The swimming pool was small, but seemed big to me then. No swimming suit in those days, naked was the dress. We first learned to float, I was instantly a good floater, and sort of an ego resulted. After two weeks we graduated to the deep end, and eventually to the diving board, which seemed a fearful challenge at the time, and over a few weeks training I became a swimmer and awarded a little silver fish to wear around my neck. I then moved from minnow class to fish class. Next big challenge was to get my shark patch. Got it, barely.  
Vienna, WV was a tiny town, only a few small businesses, hardware, grocery, filling station, and a small variety shop. I attended Vienna school built in the nineteenth century with oiled oak floors, suspended globe lamps, and classrooms with wooden lift top desks and inkwells. Paddles hung next to blackboards, although seldom used, were effective reminders and deterrents. Paddles have long been obsolete, as during this current era discipline is applied differently with neatly typed, carefully worded letters to parents scheduling a meeting to discuss disruptive behavior caused by their child. I’m unsure if this is an improvement. In the forties teachers addressed misbehavior on site.  
The best thing about living in Vienna in those days was the easy access to the woods; it’s what we called them, “The Woods”. It was hilly, and we had “Camels’ Back”, where we sledded in winter, but the greatest place of all was the Marietta Hole. A nice creek, flowed through the woods, no name to this creek I can recall, but the creek made a sharp bend far back in the woods, and formed a deep hole near a big tree undercut by the eroded bank exposing the tree’s roots creating an ideal diving platform. In summer months, friends gathered, Richard “Wink” Matheny, Russell Woodyard, Jim Catlett, Dwight and Norman Matlack, Roger and Mac Helmick and me. We would locate a few tire inner tubes and trek to the “Marietta Hole”. No swim suits, a gang of naked kids in the woods, swimming in the creek having a great time. Russell Woodyard was the oldest, he would float on his tube and smoke cigarettes stolen from his parents, and I thought this was the coolest thing I had ever seen. I never knew how the name of our swimming hole was chosen, but Marietta, Ohio was nearby, just north and across the Ohio River, and this may have offered connection.
I visited Parkersburg fifty years later; the old YMCA was a parking lot, I then drove to Vienna and my old school was gone also. I hiked into the woods, it remained with no changes, and the Marietta Hole was intact, but seemed smaller. What an emotional moment it was, as my eyes watered. I could visualize Russell Woodyard floating on his inner tube smoking his cigarette, as we dove into the creek from the big tree’s roots laughing and just enjoyed being kids. What a time it was. We moved to Marion, Ohio in 1951, and I never saw those kids again.

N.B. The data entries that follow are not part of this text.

We ran rev-vdW-DF2 on AtHfN (Pmmn, No. 59) and found that its computed lowest direct bandgap is 1.052 eV.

Computed values

| Crystal | Symmetry | System | Method | Remark | Result |
|---|---|---|---|---|---|
| Fe2Se3O9 | P63/m | -1.5% uniaxial strain along [0001] | LDA+U | not the ground state | magnetization M 0.71 μ_B/atom |
| Cs₂BaZrS₄ | P3̄m1 | at 0.5 GPa | PBE | - | volume strain εV -1.969 % |
| PdIn | Pm3̄m | - | PET-OMAD-S (machine-learned potential) | - | volume 17.1 Å³ per atom |
| CaYCr2O6 | Pmn21 | - | PBE+U | - | cell parameter a 7.597 Å; length of lattice vector b 5.530 Å; lattice parameter c 5.307 Å |
| Ba2SrHf3O9 | Cmmm | - | MACE-MPA-0 (machine-learned potential) | - | volume 14.6 Å³ per atom |
| CaPd2P2 | I4/mmm | - | PBEsol | - | volume 16.3 Å³ per atom |
| Mn2CoCuSb2 | P-4m2 | - | MACE-MPA-0 (machine-learned potential) | - | enthalpy of formation -0.07 eV atom⁻¹ |
| GeSi₂N₄ | Cc | -0.8% uniaxial strain along [010] | PBE | - | strain-induced change in total energy 0.742 meV/atom; uniaxial stress (tension positive) -2.744 GPa |
| ScGaNb₂O₈ | C222 | - | PBEsol | - | enthalpy of formation -2.77 eV atom⁻¹ |
| Cd₃SSe₂ | P3m1 | - | PBE | - | enthalpy of formation -0.62 eV atom⁻¹ |
| NaNdS2 | R-3m | +0.5% biaxial strain in the (0001) plane | PBE | - | volume 24.6 Å³ per atom |
| ZrAgGe | I4/mmm | +1% uniaxial strain along [110] | PET-MAD-S 1.6 (machine-learned potential) | - | volume 18.5 Å³ per atom |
DFT results

GGA-PBEsol predicts that hexagonal lanthanum(III) oxide (remark: doubtful) has a m_e* of 1.28 m_e.
r²SCAN predicts that HfZrO4 (I41/a) (+1% uniaxial strain along [001]) has a m_e* of 0.93 m_e.
GGA-PBE predicts that monoclinic MgZn3Cd2O6 (Cm) has a m_e* of 0.13 m_e.
GGA-PBE gives NaAsSSe (R3m) a m_e* of 0.18 m_e.
GGA-PBEsol predicts that orthorhombic Ca2BiNbO6 (Amm2) (remark: doubtful) has a m_e* of 1.06 m_e.
GGA-PBEsol predicts that CdMg3S3Se (P3m1) has a m_e* of 0.21 m_e.
GGA-PBE gives tetragonal ordered In0.5Al0.5P (P-4m2) (uniaxial strain ε = -1% along [001]) a m_e* of 0.17 m_e.
GGA-PBEsol gives monoclinic Ge2Bi2SeTe4 (Cm) (+1% biaxial strain parallel to (001)) (remark: doubtful: the gap is so narrow that the bands may be inverted) a m_e* of 0.19 m_e.
GGA-PBE gives hexagonal GaTaC2 (P6_3mc) a m_e* of 0.57 m_e.
LDA gives InGaAl2Sb4 (Cm) a m_e* of 0.03 m_e.
r²SCAN gives monoclinic Y3Sc2BN6 (Cm) a m_e* of 0.48 m_e.
GGA-PBEsol predicts that rhombohedral ordered Sc0.625Al0.375N (R-3m) has a m_e* of 0.32 m_e.
LDA predicts that rhombohedral MgBi2TiO6 (R3) (+1.6% biaxial strain parallel to (0001)) has a m_e* of 0.90 m_e.
PBE+D3(BJ) predicts that orthorhombic ordered W0.25Mo0.75S2 (Pmm2) (remark: doubtful) has a m_e* of 0.70 m_e.
r²SCAN predicts that beta-beryllium monoxide has a m_e* of 0.58 m_e.
r2SCAN+D3(BJ) predicts that cubic GeBr4 (tetrabromogermane) (P-43m) (+4.5% biaxial strain parallel to (001)) (remark: doubtful) has a m_e* of 0.66 m_e.
GGA-PBE predicts that monoclinic SnSi2C3 (Cm) has a m_e* of 0.32 m_e.
r²SCAN predicts that hexagonal ordered ScIn0.5Al0.5O3 (P-6m2) has a m_e* of 0.60 m_e.
GGA-PBE predicts that tetragonal BaAl2ZrO6 (P4/mmm) (using the BaAl2TiO6 cell parameters) has a m_e* of 0.62 m_e.
GGA-PBEsol predicts that monoclinic MgSiO3 (magnesium metasilicate) (C2/m) (-1% biaxial strain parallel to (001)) has a m_e* of 0.39 m_e.
GGA-PBEsol predicts that an atomically thin sheet of WTe2 (tungsten(IV) telluride) (-3% uniaxial strain along the shortest lattice vector) has a m_e* of 0.43 m_e.
PBE+D3 predicts that gamma-gallium monoselenide (R3m) (+1% biaxial strain parallel to (0001)) has a m_e* of 0.09 m_e. Experiment gives unstrained GaSe (hexagonal, P63/mmc) an electron mass of 0.5 m_e (in the basal plane).
GGA-PBE predicts that cubic ordered Sn0.25Si0.75C (P-43m) ([111] axis strained by +1.6%, remaining dimensions unchanged) has a m_e* of 0.54 m_e.
GGA-PBE predicts that an atomically thin sheet of Bi2Te2Se has a m_e* of 0.10 m_e.
GLLB-SC gives monoclinic ordered In0.5Al0.5BN2 (Pm) a m_e* of 0.39 m_e.
LDA predicts that tetragonal ordered Ge0.5Si0.5C (P-4m2) (-0.75% biaxial strain parallel to (001)) has a m_e* of 0.31 m_e.
r²SCAN predicts that monoclinic ordered Sc0.5Al0.5N (Cm) has a m_e* of 1.02 m_e.
LDA predicts that trigonal Mg2GeO4 (magnesium orthogermanate) (P-3m1) has a m_e* of 0.36 m_e.
GGA-PBEsol gives SrHfO3 (R3m) (on the lattice of SrTiO3) a m_e* of 0.45 m_e.
LDA gives Li5PS4Cl2 (Amm2) (+0.75% uniaxial strain along [010]) a m_e* of 1.18 m_e.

These youthful experiences are gone forever, never to return, it saddens me. It’s a fascination to see and feel life unfold as the forces of time move forward, touching us in both magnificent and less than magnificent ways. I do feel youthful memories add strength to the tasks associated with aging. Our individual past experiences represent our history, where we came from, a time when certain structured values were presented delivering a lifelong affect. I have now entered my eighth decade, and so much of who and what I was as an eight-year-old remains, guiding me forward to coming years. If I live to my tenth decade I will be inspired to write an essay on experiences at this stage of life. There will be no Marietta Holes, but it’s a good bet the joys of life will awaken and a new show will begin, maybe the film won’t break too often.